I want to convert program from Python to Scala and have difficulties with following 2 lines (create sql dataframe)
fields = [StructField(field_name, StringType(), True) for field_name in schemaString.split()]
schema = StructType(fields)
data = dataset.map(lambda (filepath, text): (filepath.split("/")[-1],text, filepath.split("/")[-2]))
df = sqlContext.createDataFrame(data, schema)
i have made this
val category = dataset.map { case (filepath, text) => filepath.split("/")(6) }
val id = dataset.map { case (filepath, text) => filepath.split("/")(7) }
val text = dataset.map { case (filepath, text) => text }
val schema = StructType(Seq(
StructField(id.toString(), StringType, true),
StructField(category.toString(), StringType, true),
StructField(text.toString(), StringType, true)
))
and now i am blocked there!
Upvotes: 3
Views: 10897
Reputation: 348
For what it is worth I have converted your code literally and the following compiles using spark 2.3.2 on my machine
import org.apache.spark.sql._
import org.apache.spark.sql.types._
import spark.implicits._
// Introduced to make code clearer
case class FileRecord(name: String, text: String)
// Whatever data set you have (a single record dataset is hard coded, replace with your data)
val dataSet = Seq(FileRecord("/a/b/c/d/e/f/g/h/i", "example contents")).toDS()
// Whatever you need with path length 6 and 7 hardcoded (you might want to change this)

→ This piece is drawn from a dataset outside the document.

DFT results

the reaction Rh(Me-amd)(CO)2* → Rh(CO)2* + Me-amd* on Si-terminated MnP-type RhSi(011) (axes b < a < c), Me-amd: N,N'-dimethylacetamidinate | RPBE//rev-vdW-DF2 (remark: no saddle, as the path falls straight to the products) | barrier along the proposed path, relative to the adsorbed reactant 0.10 eV | E_max of the proposed path vs. gas-phase reactant -1.53 eV
Zn(C2H5)F* dissociation to Zn(C2H5)* + F* at the (111) surface of iridium | r2SCAN+rVV10//rev-vdW-DF2 (remark: the same calculation in rev-vdW-DF2 missed its lab check; no saddle was found on the path; the top lies below the separated reactants or products) | barrier along the proposed path, relative to the adsorbed reactant 0.21 eV | E_max of the proposed path vs. gas-phase reactant -1.55 eV
Zn(C2H5)2F* dissociation to Zn(C2H5)2* + F* at the (110) surface of molybdenum | optB88-vdW//rev-vdW-DF2 (remark: the same calculation in rev-vdW-DF2 missed its lab check; a bond is so stretched that an adsorbate may be little more than its pieces; the path may not begin at the reactant's pose; no saddle was found on the path) | barrier along the proposed path, relative to the adsorbed reactant 0.00 eV
Si2H6* dissociation to SiH3SiH2* + H* on the NiSi(111) surface exposing both Ni and Si | RPBE//rev-vdW-DF2 (remark: no saddle was found on the path; the reactant is unbound in this method, so this means little; the top lies below the separated reactants or products) | barrier along the proposed path, relative to the adsorbed reactant -0.10 eV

// you may be able to do the following three map operations more efficiently
val category = dataSet.map { case FileRecord(filepath, text) => filepath.split("/")(6) }
val id = dataSet.map { case FileRecord(filepath, text) => filepath.split("/")(7) }
val text = dataSet.map { case FileRecord(filepath, text) => text }
val schema = StructType(Seq(
StructField(id.toString(), StringType, true),
StructField(category.toString(), StringType, true),
StructField(text.toString(), StringType, true)
))
Upvotes: 4